For instance, she said the proposed rules would treat all climate-related disclosures as “filed” rather than “furnished,” which means the disclosures would not only be subject to general anti-fraud liability under the federal securities laws, but also to the strict liability sections of the securities laws.
Another concern raised by energy companies regarding the SEC’s proposed rules is that managing the liability risk and ensuring compliance with the proposed rules is expensive and time-consuming.
“This is true both the larger companies who already voluntarily provide climate-related disclosures and the smaller companies who have limited resources, all of which strive to manage their G&A expenses in the best interests of shareholders,” Holmes said.
In addition to confusion surrounding the definition of Scope 3 emissions and increased liability, nearly two-thirds of senior decision makers across industries said they are underprepared to meet regulatory reporting mandates, according to a new report released by Workiva.
“The comments on the proposed rules that have been posted to date demonstrate that energy companies are quite concerned about this increased level of liability on newly developed and poorly defined disclosure requirements, relative to the benefit to the investor.”—Hillary Holmes, partner, Gibson, Dunn & Crutcher LLP
Companies are grappling with how to accurately report the “E” in ESG, the study shows, specifically regarding carbon accounting level of data and calculating greenhouse gas protocols and communicating corporate value to address investor and wider stakeholder needs.
Company leaders are also calling on the need for technology to deliver transparent, accurate data to key stakeholders, which is critical ESG reporting. Globally, three out of four respondents noted that technology was important for compiling and collaborating on ESG data, as well as validating data for accuracy and mapping disclosures to regulations and framework standards.

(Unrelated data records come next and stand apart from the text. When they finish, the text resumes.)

Relaxed structures: TiRh3In2

In TiRh3In2, a fraction x of the Ti atoms was replaced by Nb. Every composition used one cell of 12 atoms with 2 of these sites, and the atoms and the lattice relaxed.

TiRh3In2 (P4/mmm), relaxed in r2SCAN (our DFT code):
{"group": "P4/mmm", "cell": {"a": 3.087, "c": 10.047}, "sites": [["In", "2g", 0, 0, 0.3284], ["Rh", "1d", 0.5, 0.5, 0.5], ["Rh", "2h", 0.5, 0.5, 0.1459], ["Ti", "1a", 0, 0, 0]]}

TiRh3In2 (P4/mmm), relaxed in TM (VASP):
{"group": "P4/mmm", "cell": {"a": 3.088, "c": 9.989}, "sites": [["In", "2g", 0, 0, 0.3283], ["Rh", "1d", 0.5, 0.5, 0.5], ["Rh", "2h", 0.5, 0.5, 0.1472], ["Ti", "1a", 0, 0, 0]]}

TiRh3In2 (P4/mmm), relaxed in HSE06 (our DFT code):
{"group": "P4/mmm", "cell": {"a": 3.065, "c": 10.116}, "sites": [["In", "2g", 0, 0, 0.3284], ["Rh", "1d", 0.5, 0.5, 0.5], ["Rh", "2h", 0.5, 0.5, 0.1448], ["Ti", "1a", 0, 0, 0]]}

TiRh3In2 (P4/mmm), relaxed in HSE12s (our DFT code):
{"group": "P4/mmm", "cell": {"a": 3.058, "c": 10.089}, "sites": [["In", "2g", 0, 0, 0.3285], ["Rh", "1d", 0.5, 0.5, 0.5], ["Rh", "2h", 0.5, 0.5, 0.1446], ["Ti", "1a", 0, 0, 0]]}

TiNbRh6In4 (I4/mmm), relaxed in PBEsol (our DFT code):
{"group": "I4/mmm", "cell": {"a": 4.388, "c": 19.964}, "sites": [["In", "4e", 0, 0, 0.1654], ["In", "4e", 0, 0, 0.3352], ["Nb", "2a", 0, 0, 0], ["Rh", "4d", 0, 0.5, 0.25], ["Rh", "8g", 0, 0.5, 0.0739], ["Ti", "2b", 0, 0, 0.5]]}

TiNbRh6In4 (I4/mmm), relaxed in TM (VASP):
{"group": "I4/mmm", "cell": {"a": 4.412, "c": 19.927}, "sites": [["In", "4e", 0, 0, 0.1654], ["In", "4e", 0, 0, 0.3351], ["Nb", "2a", 0, 0, 0], ["Rh", "4d", 0, 0.5, 0.25], ["Rh", "8g", 0, 0.5, 0.0746], ["Ti", "2b", 0, 0, 0.5]]}

TiNbRh6In4 (I4/mmm), relaxed in HSE06 (our DFT code):
{"group": "I4/mmm", "cell": {"a": 4.382, "c": 20.243}, "sites": [["In", "4e", 0, 0, 0.1656], ["In", "4e", 0, 0, 0.335], ["Nb", "2a", 0, 0, 0], ["Rh", "4d", 0, 0.5, 0.25], ["Rh", "8g", 0, 0.5, 0.0722], ["Ti", "2b", 0, 0, 0.5]]}

TiNbRh6In4 (I4/mmm), relaxed in HSE12s (our DFT code):
{"group": "I4/mmm", "cell": {"a": 4.358, "c": 20.332}, "sites": [["In", "4e", 0, 0, 0.1657], ["In", "4e", 0, 0, 0.3348], ["Nb", "2a", 0, 0, 0], ["Rh", "4d", 0, 0.5, 0.25], ["Rh", "8g", 0, 0.5, 0.072], ["Ti", "2b", 0, 0, 0.5]]}

NbRh3In2 (P4/mmm), relaxed in PBEsol (our DFT code):
{"group": "P4/mmm", "cell": {"a": 2.977, "c": 10.789}, "sites": [["In", "2g", 0, 0, 0.3345], ["Nb", "1a", 0, 0, 0], ["Rh", "1d", 0.5, 0.5, 0.5], ["Rh", "2h", 0.5, 0.5, 0.1649]]}

NbRh3In2 (P4/mmm), relaxed in TM (VASP):
{"group": "P4/mmm", "cell": {"a": 2.991, "c": 10.794}, "sites": [["In", "2g", 0, 0, 0.3346], ["Nb", "1a", 0, 0, 0], ["Rh", "1d", 0.5, 0.5, 0.5], ["Rh", "2h", 0.5, 0.5, 0.1658]]}

NbRh3In2 (P4/mmm), relaxed in HSE06 (our DFT code):
{"group": "P4/mmm", "cell": {"a": 2.991, "c": 10.757}, "sites": [["In", "2g", 0, 0, 0.3348], ["Nb", "1a", 0, 0, 0], ["Rh", "1d", 0.5, 0.5, 0.5], ["Rh", "2h", 0.5, 0.5, 0.1656]]}

NbRh3In2 (P4/mmm), relaxed in HSE12s (our DFT code):
{"group": "P4/mmm", "cell": {"a": 2.986, "c": 10.717}, "sites": [["In", "2g", 0, 0, 0.3349], ["Nb", "1a", 0, 0, 0], ["Rh", "1d", 0.5, 0.5, 0.5], ["Rh", "2h", 0.5, 0.5, 0.1656]]}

Despite the roadblocks, reporting ESG data has improved not only stakeholder and investor relationships, but also created cost savings and a reduction of long-term risk to the company, the study found.
“We saw across the board different levels of value drivers including growth in customer retention, investor growth, risk protection and cost savings,” explained Mandi McReynolds, head of ESG at Workiva.
The survey shows that companies now have a designated role handling ESG reporting, which has become more than just a “checkbox exercise,” Mandi said.
“When you have that collaborative cross functional team engaging in [ESG] data in real time on an ongoing basis, you have decision-useful data that can increase business value,” she noted.